▶ Assigned task: Which data mining methods does the post on association rule mining list right after the words "Some methods are,"? Give all of them.

▶ Extract provided:

Contents

Introduction
Association Rule Mining
Association Rule Mining on Titanic Data
Algorithm Evaluation
References

Introduction

In real world, We deal with various types of data for example date, currency, stock rate, categories and rank. These are all not same data types and also not easy to associate these all in single line information. There are lot of methods in Data Mining to extract the association or information from the complex data. Some methods are,

Classification
Estimation
Prediction
Affinity Grouping or Association Rules
Clustering
Anomaly Detection

In this post, I tried to explain the data mining process on Nominal Data Set.
The technique to extract the interesting information from Nominal data or Categorical data is Association Rule Mining. —

Association Rules Mining

Algorithms:

Apriori
FP Growth

Parameters:

Support
- Ratio of the particular Object observation count to the total count.
- In another words, the percentage of a object strength in total strength.
- Range [0 - 1]
\[Support(B) = {Observations containing (B) \over Total Observations }\]
Confidence
- How much confident association has with its pair.
- Range [0 - 1]
\[Confidence(A→B) = { Observations containing both (A and B)) \over (Observations containing A)}\]
Lift
- How much likely associated than individually occurred.
- Range [0 - inf]
- if lift > 1 means, It is an interesting scenario to consider.
\[Lift(A→B) = {Confidence (A→B) \over Support (B)}\]
Leverage
- Range [-1, 1]
- If leverage =0 means, Both are independent.
\[L (A → B) = {S (A→B) \over S (A) * S (B)}\]
Conviction
- It is the metric to find the dependency on premise by the consequent.
- Range [0 - inf]
- If conviction = 1, items are independent.

▶ Information given:

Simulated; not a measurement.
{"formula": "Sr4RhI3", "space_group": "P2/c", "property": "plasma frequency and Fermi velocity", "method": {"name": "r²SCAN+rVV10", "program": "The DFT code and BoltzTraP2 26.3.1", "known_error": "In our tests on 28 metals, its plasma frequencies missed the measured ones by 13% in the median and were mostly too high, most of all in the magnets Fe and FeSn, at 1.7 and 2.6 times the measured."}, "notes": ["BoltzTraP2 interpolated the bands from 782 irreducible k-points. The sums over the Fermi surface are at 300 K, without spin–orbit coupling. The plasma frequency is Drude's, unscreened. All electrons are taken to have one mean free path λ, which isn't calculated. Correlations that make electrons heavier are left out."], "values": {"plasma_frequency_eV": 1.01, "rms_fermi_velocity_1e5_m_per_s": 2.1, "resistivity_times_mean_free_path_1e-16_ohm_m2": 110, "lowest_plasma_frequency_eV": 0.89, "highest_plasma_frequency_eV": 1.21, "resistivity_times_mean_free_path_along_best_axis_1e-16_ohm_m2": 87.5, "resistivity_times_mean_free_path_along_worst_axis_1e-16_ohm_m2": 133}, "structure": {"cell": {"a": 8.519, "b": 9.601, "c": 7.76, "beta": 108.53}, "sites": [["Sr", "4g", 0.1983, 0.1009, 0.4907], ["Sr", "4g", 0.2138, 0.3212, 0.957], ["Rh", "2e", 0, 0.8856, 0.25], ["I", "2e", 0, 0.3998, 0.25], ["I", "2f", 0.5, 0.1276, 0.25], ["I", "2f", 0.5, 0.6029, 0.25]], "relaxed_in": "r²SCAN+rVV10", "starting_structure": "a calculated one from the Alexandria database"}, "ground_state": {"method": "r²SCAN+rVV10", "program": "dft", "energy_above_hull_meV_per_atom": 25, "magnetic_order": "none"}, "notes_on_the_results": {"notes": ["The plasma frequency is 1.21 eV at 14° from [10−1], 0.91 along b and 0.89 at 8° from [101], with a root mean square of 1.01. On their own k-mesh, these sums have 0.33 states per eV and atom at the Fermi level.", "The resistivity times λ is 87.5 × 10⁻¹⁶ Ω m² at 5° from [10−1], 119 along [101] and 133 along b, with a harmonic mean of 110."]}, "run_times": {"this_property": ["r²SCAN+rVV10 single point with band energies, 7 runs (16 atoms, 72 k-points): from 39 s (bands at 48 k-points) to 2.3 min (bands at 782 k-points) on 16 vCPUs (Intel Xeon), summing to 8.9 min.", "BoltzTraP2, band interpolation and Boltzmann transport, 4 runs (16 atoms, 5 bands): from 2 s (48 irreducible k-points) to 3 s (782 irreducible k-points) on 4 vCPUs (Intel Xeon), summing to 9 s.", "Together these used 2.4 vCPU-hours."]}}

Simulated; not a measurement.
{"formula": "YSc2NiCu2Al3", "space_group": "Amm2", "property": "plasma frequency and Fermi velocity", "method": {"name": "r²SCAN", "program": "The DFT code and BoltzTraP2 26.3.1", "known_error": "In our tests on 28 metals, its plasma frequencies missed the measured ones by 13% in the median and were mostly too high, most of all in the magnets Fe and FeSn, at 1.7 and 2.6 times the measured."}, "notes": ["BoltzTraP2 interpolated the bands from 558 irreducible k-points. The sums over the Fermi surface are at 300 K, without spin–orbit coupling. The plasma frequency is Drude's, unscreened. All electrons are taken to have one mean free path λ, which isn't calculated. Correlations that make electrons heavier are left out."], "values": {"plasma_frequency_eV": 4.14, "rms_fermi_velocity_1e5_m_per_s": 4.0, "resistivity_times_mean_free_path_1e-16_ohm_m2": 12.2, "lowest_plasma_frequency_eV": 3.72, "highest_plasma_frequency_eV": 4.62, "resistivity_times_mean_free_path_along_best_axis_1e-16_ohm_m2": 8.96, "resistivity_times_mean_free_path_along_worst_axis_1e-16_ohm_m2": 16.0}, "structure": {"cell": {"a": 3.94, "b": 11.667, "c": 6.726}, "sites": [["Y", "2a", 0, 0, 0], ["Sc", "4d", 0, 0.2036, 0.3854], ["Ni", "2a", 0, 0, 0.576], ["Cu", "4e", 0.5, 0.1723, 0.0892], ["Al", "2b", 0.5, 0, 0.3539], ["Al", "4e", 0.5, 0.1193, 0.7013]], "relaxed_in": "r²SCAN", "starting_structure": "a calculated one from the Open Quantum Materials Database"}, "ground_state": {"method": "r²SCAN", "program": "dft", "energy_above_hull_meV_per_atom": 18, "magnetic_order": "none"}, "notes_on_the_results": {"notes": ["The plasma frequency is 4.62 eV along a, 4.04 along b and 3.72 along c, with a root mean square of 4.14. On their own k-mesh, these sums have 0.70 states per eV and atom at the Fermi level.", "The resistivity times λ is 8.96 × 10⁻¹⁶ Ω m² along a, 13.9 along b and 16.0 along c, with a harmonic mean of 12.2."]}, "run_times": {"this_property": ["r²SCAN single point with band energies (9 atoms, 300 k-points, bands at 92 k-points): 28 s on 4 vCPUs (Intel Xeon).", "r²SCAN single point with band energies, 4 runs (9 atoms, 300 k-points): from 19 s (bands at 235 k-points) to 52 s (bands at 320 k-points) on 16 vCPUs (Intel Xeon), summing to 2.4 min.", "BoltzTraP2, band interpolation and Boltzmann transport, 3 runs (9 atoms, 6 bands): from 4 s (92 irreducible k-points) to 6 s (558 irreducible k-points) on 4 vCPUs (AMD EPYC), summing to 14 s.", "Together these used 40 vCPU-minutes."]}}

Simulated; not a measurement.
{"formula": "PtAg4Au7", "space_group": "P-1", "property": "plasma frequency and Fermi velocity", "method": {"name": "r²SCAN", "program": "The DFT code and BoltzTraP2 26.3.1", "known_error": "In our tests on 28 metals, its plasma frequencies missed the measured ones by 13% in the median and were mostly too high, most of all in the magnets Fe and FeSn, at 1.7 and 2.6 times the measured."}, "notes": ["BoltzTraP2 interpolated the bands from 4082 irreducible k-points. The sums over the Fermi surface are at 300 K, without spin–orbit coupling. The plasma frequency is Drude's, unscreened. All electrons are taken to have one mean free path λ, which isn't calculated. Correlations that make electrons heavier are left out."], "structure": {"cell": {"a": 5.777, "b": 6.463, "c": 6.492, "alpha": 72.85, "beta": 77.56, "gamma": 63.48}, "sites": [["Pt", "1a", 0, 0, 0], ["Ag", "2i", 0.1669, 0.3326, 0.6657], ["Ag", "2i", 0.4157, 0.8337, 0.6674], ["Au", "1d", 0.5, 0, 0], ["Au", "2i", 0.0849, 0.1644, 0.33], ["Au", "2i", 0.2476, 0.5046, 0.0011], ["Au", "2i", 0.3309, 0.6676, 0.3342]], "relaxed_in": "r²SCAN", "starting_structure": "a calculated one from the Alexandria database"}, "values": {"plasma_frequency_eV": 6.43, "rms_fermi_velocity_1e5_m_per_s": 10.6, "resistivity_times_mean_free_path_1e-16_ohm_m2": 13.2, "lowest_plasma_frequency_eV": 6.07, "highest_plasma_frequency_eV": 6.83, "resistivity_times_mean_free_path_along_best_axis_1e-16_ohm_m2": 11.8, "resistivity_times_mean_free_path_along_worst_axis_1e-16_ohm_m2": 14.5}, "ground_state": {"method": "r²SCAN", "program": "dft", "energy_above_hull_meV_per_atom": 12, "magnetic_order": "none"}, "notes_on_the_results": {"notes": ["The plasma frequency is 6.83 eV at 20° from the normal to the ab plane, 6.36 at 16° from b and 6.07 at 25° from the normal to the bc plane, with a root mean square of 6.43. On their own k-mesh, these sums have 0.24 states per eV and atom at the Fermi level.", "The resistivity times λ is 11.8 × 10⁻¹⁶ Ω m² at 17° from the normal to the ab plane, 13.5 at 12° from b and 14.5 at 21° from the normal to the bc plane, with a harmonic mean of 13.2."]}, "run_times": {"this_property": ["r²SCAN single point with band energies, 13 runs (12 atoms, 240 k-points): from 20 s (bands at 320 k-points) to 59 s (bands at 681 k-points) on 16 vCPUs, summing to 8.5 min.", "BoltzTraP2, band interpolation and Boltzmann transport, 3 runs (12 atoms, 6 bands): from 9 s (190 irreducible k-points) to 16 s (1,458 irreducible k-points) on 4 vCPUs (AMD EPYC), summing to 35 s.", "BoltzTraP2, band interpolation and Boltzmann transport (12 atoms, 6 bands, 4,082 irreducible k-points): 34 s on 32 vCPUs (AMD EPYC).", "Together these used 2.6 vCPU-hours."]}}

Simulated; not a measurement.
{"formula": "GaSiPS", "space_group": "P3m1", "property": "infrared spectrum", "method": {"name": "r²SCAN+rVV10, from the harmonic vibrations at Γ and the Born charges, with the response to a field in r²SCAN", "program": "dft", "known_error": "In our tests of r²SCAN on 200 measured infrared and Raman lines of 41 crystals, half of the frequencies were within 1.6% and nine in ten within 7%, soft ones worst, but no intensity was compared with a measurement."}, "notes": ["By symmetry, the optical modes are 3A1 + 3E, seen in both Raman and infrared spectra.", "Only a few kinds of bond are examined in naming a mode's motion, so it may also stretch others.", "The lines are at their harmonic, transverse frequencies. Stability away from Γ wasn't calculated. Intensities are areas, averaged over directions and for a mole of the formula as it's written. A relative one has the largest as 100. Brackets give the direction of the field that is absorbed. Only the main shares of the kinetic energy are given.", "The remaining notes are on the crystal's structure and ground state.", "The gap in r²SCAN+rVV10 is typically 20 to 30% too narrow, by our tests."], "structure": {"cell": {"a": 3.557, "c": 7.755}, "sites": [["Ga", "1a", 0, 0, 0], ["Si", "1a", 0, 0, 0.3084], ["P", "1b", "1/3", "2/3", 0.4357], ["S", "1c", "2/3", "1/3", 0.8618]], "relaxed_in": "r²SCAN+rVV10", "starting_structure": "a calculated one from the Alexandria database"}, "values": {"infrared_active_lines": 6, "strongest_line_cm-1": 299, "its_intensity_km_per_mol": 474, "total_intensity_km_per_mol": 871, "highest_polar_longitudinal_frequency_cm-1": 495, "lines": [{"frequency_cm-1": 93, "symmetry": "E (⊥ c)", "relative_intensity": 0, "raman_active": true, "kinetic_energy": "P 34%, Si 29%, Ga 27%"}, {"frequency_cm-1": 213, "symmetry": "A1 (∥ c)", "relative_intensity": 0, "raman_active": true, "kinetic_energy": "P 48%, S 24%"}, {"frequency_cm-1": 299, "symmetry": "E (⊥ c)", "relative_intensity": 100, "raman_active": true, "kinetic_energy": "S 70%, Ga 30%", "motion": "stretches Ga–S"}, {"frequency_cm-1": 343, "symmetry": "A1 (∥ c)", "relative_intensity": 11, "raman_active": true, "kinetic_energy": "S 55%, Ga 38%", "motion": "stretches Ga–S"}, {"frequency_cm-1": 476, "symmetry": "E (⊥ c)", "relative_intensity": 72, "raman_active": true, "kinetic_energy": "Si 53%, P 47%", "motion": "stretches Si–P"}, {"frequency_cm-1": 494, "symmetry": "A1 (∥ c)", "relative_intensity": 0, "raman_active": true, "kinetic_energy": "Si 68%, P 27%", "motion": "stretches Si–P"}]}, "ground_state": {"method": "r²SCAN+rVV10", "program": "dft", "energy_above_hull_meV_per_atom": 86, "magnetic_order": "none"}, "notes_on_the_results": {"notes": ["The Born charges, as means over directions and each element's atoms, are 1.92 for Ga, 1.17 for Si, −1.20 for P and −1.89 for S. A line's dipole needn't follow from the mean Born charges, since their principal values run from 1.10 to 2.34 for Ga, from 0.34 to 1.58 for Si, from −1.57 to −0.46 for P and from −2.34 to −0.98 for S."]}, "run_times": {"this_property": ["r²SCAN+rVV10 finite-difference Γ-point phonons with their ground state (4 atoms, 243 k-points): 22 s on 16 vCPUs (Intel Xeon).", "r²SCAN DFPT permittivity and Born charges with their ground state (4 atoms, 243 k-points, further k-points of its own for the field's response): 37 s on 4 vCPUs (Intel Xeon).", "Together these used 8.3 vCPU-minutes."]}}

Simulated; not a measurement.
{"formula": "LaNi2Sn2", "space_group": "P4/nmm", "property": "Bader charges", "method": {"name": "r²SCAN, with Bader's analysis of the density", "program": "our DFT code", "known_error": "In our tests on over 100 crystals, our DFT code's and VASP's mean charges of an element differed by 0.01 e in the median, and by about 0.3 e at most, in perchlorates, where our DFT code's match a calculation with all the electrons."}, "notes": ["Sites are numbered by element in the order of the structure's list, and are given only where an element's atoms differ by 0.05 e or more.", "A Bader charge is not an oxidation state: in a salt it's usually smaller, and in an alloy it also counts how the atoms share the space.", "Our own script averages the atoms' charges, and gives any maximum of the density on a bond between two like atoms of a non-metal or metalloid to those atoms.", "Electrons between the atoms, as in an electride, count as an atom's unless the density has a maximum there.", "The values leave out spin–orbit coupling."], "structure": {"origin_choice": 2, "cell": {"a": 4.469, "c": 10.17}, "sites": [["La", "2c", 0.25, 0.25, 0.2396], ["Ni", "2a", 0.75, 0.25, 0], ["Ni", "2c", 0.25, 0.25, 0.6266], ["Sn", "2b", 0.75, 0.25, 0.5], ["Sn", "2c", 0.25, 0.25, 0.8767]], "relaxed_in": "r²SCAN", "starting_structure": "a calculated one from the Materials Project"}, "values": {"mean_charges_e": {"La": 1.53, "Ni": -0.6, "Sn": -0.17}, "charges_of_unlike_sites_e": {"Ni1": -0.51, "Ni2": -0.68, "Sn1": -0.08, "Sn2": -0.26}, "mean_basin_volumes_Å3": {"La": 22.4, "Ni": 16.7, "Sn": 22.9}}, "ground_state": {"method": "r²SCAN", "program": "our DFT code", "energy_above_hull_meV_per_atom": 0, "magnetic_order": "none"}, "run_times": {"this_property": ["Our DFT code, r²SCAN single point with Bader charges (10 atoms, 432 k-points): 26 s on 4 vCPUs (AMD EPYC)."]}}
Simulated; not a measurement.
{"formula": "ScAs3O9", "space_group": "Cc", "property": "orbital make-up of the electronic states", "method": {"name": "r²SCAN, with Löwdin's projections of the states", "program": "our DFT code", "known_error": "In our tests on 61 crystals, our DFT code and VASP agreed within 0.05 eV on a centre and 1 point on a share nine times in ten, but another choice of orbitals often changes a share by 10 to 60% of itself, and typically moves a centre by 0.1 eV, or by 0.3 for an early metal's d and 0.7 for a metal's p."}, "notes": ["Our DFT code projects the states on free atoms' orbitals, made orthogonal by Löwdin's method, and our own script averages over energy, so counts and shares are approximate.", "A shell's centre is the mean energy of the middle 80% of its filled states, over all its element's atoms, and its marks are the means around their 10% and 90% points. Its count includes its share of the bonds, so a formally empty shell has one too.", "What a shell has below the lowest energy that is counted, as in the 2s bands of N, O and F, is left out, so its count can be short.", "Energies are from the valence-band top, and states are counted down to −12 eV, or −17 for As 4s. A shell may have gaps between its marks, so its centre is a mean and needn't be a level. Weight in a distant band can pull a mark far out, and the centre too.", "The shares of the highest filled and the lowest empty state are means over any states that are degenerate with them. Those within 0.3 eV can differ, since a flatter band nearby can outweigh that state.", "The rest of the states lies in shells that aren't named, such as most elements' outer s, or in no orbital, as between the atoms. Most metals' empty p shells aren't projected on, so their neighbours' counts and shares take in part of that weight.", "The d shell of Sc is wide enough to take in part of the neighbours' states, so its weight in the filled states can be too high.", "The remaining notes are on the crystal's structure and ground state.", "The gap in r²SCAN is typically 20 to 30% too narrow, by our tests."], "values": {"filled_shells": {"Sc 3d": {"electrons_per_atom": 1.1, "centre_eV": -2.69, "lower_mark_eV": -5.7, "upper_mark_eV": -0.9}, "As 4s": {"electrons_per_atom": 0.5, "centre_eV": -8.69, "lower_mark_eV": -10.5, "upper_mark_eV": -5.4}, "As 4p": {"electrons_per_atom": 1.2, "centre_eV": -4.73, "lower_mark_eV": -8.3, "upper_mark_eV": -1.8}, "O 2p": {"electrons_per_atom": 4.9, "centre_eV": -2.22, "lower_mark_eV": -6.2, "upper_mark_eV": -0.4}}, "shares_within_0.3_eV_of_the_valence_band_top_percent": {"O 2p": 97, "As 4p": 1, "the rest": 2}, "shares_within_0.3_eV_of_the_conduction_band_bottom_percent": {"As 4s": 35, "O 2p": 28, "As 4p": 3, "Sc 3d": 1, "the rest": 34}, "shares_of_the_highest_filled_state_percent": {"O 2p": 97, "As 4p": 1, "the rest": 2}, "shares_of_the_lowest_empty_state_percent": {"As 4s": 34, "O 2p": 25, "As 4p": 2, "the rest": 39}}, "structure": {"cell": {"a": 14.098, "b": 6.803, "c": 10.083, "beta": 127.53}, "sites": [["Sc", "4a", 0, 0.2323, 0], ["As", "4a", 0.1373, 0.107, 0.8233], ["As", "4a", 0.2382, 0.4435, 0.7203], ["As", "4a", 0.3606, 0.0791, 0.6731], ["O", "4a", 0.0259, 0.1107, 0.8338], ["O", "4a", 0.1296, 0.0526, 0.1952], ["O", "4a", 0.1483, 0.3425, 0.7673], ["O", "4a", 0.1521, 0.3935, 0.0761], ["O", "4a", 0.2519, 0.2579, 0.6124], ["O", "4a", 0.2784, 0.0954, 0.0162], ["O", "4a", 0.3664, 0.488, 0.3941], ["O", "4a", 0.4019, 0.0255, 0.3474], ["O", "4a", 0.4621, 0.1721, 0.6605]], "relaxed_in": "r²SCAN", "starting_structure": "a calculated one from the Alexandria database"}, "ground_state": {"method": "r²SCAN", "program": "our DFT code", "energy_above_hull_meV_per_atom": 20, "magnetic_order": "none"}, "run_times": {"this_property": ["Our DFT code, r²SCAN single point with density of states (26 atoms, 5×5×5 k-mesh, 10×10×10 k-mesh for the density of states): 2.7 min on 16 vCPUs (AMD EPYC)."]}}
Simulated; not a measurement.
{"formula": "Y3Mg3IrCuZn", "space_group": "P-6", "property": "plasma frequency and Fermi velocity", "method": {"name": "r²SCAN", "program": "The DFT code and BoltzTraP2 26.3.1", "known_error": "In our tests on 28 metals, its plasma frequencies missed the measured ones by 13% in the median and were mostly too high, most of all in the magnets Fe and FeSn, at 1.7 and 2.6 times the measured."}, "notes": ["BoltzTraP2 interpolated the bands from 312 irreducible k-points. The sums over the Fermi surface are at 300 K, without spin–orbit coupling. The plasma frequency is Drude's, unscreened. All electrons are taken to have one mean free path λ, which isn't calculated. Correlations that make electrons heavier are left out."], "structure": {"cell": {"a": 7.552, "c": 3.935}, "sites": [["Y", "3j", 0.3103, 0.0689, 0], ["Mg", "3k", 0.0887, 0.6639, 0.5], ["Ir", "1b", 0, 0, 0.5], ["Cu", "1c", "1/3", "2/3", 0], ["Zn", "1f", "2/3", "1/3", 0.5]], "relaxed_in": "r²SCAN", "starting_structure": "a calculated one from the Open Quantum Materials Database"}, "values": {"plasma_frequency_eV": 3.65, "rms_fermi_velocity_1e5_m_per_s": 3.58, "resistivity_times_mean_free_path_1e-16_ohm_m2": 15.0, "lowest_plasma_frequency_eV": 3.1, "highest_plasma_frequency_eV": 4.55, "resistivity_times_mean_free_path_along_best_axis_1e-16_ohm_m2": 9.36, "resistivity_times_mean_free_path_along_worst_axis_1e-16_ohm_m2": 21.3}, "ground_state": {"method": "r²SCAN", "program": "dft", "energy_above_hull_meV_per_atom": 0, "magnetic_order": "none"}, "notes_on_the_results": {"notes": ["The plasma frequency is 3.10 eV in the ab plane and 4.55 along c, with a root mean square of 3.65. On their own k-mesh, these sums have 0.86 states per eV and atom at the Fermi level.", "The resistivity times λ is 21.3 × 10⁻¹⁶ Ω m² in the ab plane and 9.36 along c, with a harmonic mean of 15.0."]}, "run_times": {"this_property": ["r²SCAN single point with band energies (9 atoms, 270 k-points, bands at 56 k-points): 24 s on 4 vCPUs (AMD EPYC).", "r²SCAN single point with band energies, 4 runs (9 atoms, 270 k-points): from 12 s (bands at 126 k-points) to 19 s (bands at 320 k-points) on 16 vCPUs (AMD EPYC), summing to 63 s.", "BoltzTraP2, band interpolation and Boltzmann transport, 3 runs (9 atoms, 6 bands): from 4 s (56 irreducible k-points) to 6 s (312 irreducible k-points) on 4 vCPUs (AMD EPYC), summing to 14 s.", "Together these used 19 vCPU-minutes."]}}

▶ Output of the exercise:
Classification
Estimation
Prediction
Affinity Grouping or Association Rules
Clustering
Anomaly Detection